== EXERCISE REQUIREMENTS ==
Copy out, unchanged, every line from the start of the records to the line that contains "In experiments on VO2", and stop there.

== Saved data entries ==
----------

First-principles data

Compound; Symmetry; Theory; Remark; Highest optical phonon frequency at Γ [1/cm]
AuNiTi2; P4mm; HSEsol; without LO-TO splitting; 323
Calculated properties

Q: What does r2SCAN+rVV10 give for Sn₂BiSb₃Te₈ (Pm)?
A: The calculated minimum direct band gap is 0.298 eV.

Task: estimate the LAK result for a (110) film of PbSe (about 15 Å thick, with Ge for the outermost Pb).
Answer: ionization potential 5.12 eV

Q: What does PBEsol give for the (100) surface plane of rutile VO₂ (P4₂/mnm) (film thickness 9.1 Å)?
A: The E_vac − E_F is 5.75 eV.
In experiments on VO2 (P21/c), the work function is 4.81 eV.

Q: What does B3LYP give for the Sb_Zn defect in ZnCo₂S₄ (I4₁/amd) (sublattice concentration 1/4) (remark: doubtful)?
A: The total magnetic moment per cell is 1 μ_B.

Q: What does rVV10 give for NaCl-type LaTe (remark: doubtful: it includes the strain energy of another functional's geometry)?
A: The formation energy from the elements is -1.54 eV atom⁻¹.
Experimentally, it has a formation enthalpy of -279.2 kJ/mol (298 K, Knudsen effusion mass spectrometry).

Task: estimate the HSE06@PBE result for a freestanding sheet of Ga₈Se₅S₃ (Cm) (1-layer) (remark: doubtful).
Answer: ionization potential 6.48 eV

Q: What does PBE give for AuAl (P2₁/m)?
A: The D(E) averaged from about 0.4 eV below to about 0.4 eV above E_F is 0.260 states/eV per atom.

Task: estimate the PBEsol result for a neutral N vacancy (next to 2 Si and 1 Ti) in TiSiN2O (Cc) (30-atom cell).
Answer: average outward displacement of the defect's nearest neighbors -0.115 Å and largest displacement of a host atom 0.188 Å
DFT results

With vdW-DF-cx, we obtain for EuB₆ (europium hexaboride) (space group Pm-3m) a magnetic moment of 0.97 μ_B/atom. When it is measured, the net moment is 1 μB/atom.

With r²SCAN, we obtain for trippkeite (copper(II) metaarsenite) a single-crystal elastic constant C33 of 166 GPa, a single-crystal elastic constant C44 of 16.8 GPa and a single-crystal elastic constant C66 of 24.6 GPa.

Calculations on CaCu5-type lanthanum pentanickel with AM05 yield an enthalpy of formation of -0.26 eV atom⁻¹. As measured, it has a formation enthalpy of -158.9 kJ/mol (CaCu5 type).

Calculations on MnSn₂ (manganese distannide) (space group I4/mcm) with BLYP yield a mean atomic volume of 22.4 Å^3/atom. In the lab, it shows a volume of 20.13 Å³/atom (diffraction).

Calculations on α-phosphorus sesquisulfide with MS2 yield an a-axis lattice constant of 10.730 Å, a b of 9.828 Å and a cell length c of 15.010 Å. In experiments on P4S3 (Pnma), a = 10.456, b = 9.548, c = 13.625 Å (diffraction, on the paper's own axes).

Calculations on orthorhombic europium trifluoride with GGA-PBEsol yield a magnetic moment of 1.50 μ_B/atom.

With PET-MAD (a learned potential that was trained on r2SCAN), at its own relaxed structure and not DFT's, we obtain for Cr3Si-type triniobium aluminide an enthalpy of formation of -0.23 eV atom⁻¹. Experiment gives Nb3Al (Pm-3n) a formation enthalpy of -77 kJ/mol, or -0.2 eV/atom (powder, 298 K, Knudsen effusion vapour pressure).

With GGA-PBE, we obtain for CsTmCdTe3 (space group Cmcm) an enthalpy of formation of -1.07 eV atom⁻¹.

Calculations on 1T-zirconium diselenide with RPBE (remark: it relaxed far from the starting structure) yield a highest vibrational frequency at Γ including longitudinal-transverse optical splitting of 245 cm^-1.

With GGA-PBE, we obtain for cubic perovskite potassium manganese trifluoride a local spin moment on Mn of 4.14 Bohr magnetons. Experimentally, KMnF3 (Pm-3m) has an ordered moment of 5.1 μB (perovskite, for Mn, neutron diffraction).

With rev-vdW-DF2, we obtain for rock salt lanthanum monotelluride a bulk elastic modulus of 59 GPa. In the lab, it shows a bulk modulus of 60.6 GPa.

With PBE0, we obtain for gaspéite (nickel(II) carbonate) a computed energy gap of 6.16 eV.

Calculations on ferroelectric lithium tantalate (space group R3c) with vdW-DF3-opt2 yield an enthalpy of formation of -2.90 eV atom⁻¹. In the lab, LiTaO3 (R3c) shows a formation enthalpy of -1416 kJ/mol (rhombohedral, powder, 298 K, oxide melt solution calorimetry with thermochemical cycle).

With r2SCAN0, we obtain for marokite (CaMn₂O₄) an enthalpy of formation of -2.48 eV atom⁻¹.

With GGA-PBEsol, we obtain for antiperovskite MgNi₃C a longitudinal wave velocity v_l of 6.48 km/s, a transverse elastic wave velocity of 3.05 km/s and a T_D of 450 K. When MgNi3C (Pm-3m) is measured, the Debye temperature is 287 K (cubic antiperovskite, ceramic, calorimetric, specific heat at 8 T).

Calculations on NbF5 (space group C2/m) with LAK yield an enthalpy of formation of -3.45 eV atom⁻¹. Measurements on it find a formation enthalpy of -1813.8 kJ/mol, or -3.1331 eV/atom (298 K).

aminated monoclinic HfO2(001), with 3.8 bridging NH2 and 3.8 bridging OH per nm² by PBEsol ΔSCF on r2SCAN+rVV10 geometries (remark: its lab check passed, but had no case like this; the surface is metastable, as it has a lower form; its calibration, in a metal, may not carry over) → interior Hf 4f7/2 XPS peak position (ca. 5 Å deep) on a vacuum-referenced binding-energy scale calibrated with one measured line 20.41 eV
Computed values

With DD-PBE0 on HSE06 geometries, we obtain for Ga_{Si}–Feᵢ in diamond cubic Si in Fd3̄m (charge +1, spin 2, about Cs symmetry, nucleus: Si with 3 Si at 2.35 to 2.40 Å, 1 Ga at 2.49 Å and 1 Fe at 2.62 Å, 2.62 Å from the atom with the most spin, mean of 2 alike) a net spin on the atom (in its Voronoi cell) of 0.093 electrons.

DFT results

SrIr2In2 (I4/mmm) was studied in r²SCAN, where its single-crystal elastic constant C33 equals 174.7 GPa, its single-crystal elastic constant C44 equals 36.51 GPa, its νH equals 0.359, its longitudinal sound velocity vl (polycrystalline) equals 3.837 km s⁻¹, its aggregate shear-wave velocity VS equals 1.799 km s⁻¹ and its Debye temperature from elastic wave velocities equals 213.4 K.
tetragonal DyMn2GeSi (No. 107) was studied in GGA-PBEsol, where its E_f equals -0.58 eV per atom.
Within PET-OMat-S (machine-learned potential), hexagonal Lu3ScB8 (No. 191) is found to have a Debye temperature from elastic wave velocities of 670.0 K.
Within GW (G0W0@r²SCAN), rhombohedral NaYSSe (No. 160) is found to have a calculated smallest valence-to-conduction band gap at the same k-point of 4.409 eV.
Within r²SCAN+D3(BJ)-ATM, trigonal Hf4PtS6Se4 (No. 156) is found to have a calculated smallest valence-to-conduction band gap at the same k-point of 1.380 eV.
Within WC, monoclinic K2PbTiTe4 (No. 10) is found to have a calculated band gap Eg of 0.00 eV.
monoclinic Li2YInSeS3 (No. 6) was studied in GW (G0W0@r²SCAN), where its calculated smallest valence-to-conduction band gap at the same k-point equals 2.382 eV.
Within LDA, monoclinic ordered Cu5Sn0.5Ge0.5 (No. 12) (remark: doubtful: it includes the strain energy of another functional's geometry) is found to have an E_f of 0.02 eV per atom.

compound & space group & case & theory & result \\
\hline
As1 Ga1 In2 P2 & Cm, no. 8 & - & HSE06 & mean atomic volume 25 Å^3/atom \\
Co16 Nb7 W1 & P-43m, no. 215 & - & SevenNet-l3i5 (machine-learned potential) & E_form -0.2 eV/atom \\
Fe2PtPdSi2 & P4mm & Os substituting for Fe, 1 in 8 & vdW-DF2 & D(E) averaged from about 0.4 eV below to about 0.4 eV above EF 0.592 states/eV per atom; degree of spin polarisation around EF -60.04 %; M_tot per cell 14.44 μ_B; maximum atom-resolved spin moment 2.115 μ_B \\
ordered MoS₀.₅SeTe₀.₅ & - & Br at the S position (Br_{S}) in a sheet, 25% Br & HSE12s & M_tot per cell 1 μ_B; maximum atom-resolved spin moment 0.872 μ_B \\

β-silver metavanadate in Cm; HSE06; calculated min. direct gap: 2.79 eV; calculated Eg (with SOC): 2.72 eV
Ba₂HgO₃ in R-3m; HSE06; calculated min. direct gap: 3.56 eV; calculated density: 6.39 g/cm^3; energy relative to competing phases: 10 meV atom⁻¹
Ca₂Fe₂N₃ in C2/m; HSE06; calculated min. direct gap: 1.59 eV
tetradymite Bi₂Te₂S; HSE06; calculated min. direct gap: 0.84 eV [expt.: band gap 0.22 eV (polycrystal, from the Seebeck coefficient against temperature)]
ordered In₀.₇₅Ga₀.₂₅N in Cm; HSE06; calculated min. direct gap: 1.06 eV; calculated density: 6.79 g/cm^3; energy relative to competing phases: 102 meV atom⁻¹
CaPtO3 in Cmcm; HSE06; calculated min. direct gap: 3.22 eV; calculated Eg (with SOC): 3.15 eV
Sr₃MgGeN₄ in Pnna; HSE06; calculated min. direct gap: 2.58 eV
lithium cadmium borate in P-1; HSE06; calculated min. direct gap: 4.26 eV
Na2VO3 in C2/c; HSE06; calculated min. direct gap: 3.02 eV
Zn₂Si₂SbAs₃ in C2; HSE06; calculated min. direct gap: 1.38 eV
Ba₅Bi₂O₂ in Cc; HSEsol; calculated min. direct gap: 1.34 eV; calculated density: 6.02 g/cm^3; energy relative to competing phases: 24 meV atom⁻¹
Ca3In2O6 in Pmc21; HSE06; calculated min. direct gap: 3.84 eV; calculated Eg (with SOC): 3.84 eV; calculated density: 5.07 g/cm^3; energy relative to competing phases: 32 meV atom⁻¹
ZnBe₂S₃ in Fdd2; HSE06; calculated min. direct gap: 4.10 eV
tin telluride in Pnma; HSE06; calculated min. direct gap: 0.73 eV [expt.: SnTe (rock salt, Fm-3m): band gap 0.18 eV]
CaYO(BO₃) in Pnma; HSE06; calculated min. direct gap: 6.06 eV
(CH₃NH₃)₂CdI₄ in Cmce; HSE06+D3; calculated min. direct gap: 2.87 eV; calculated density: 3.19 g/cm^3; energy relative to competing phases: 60 meV atom⁻¹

----------

== ANSWER SPACE ==
First-principles data

Compound; Symmetry; Theory; Remark; Highest optical phonon frequency at Γ [1/cm]
AuNiTi2; P4mm; HSEsol; without LO-TO splitting; 323
Calculated properties

Q: What does r2SCAN+rVV10 give for Sn₂BiSb₃Te₈ (Pm)?
A: The calculated minimum direct band gap is 0.298 eV.

Task: estimate the LAK result for a (110) film of PbSe (about 15 Å thick, with Ge for the outermost Pb).
Answer: ionization potential 5.12 eV

Q: What does PBEsol give for the (100) surface plane of rutile VO₂ (P4₂/mnm) (film thickness 9.1 Å)?
A: The E_vac − E_F is 5.75 eV.
In experiments on VO2 (P21/c), the work function is 4.81 eV.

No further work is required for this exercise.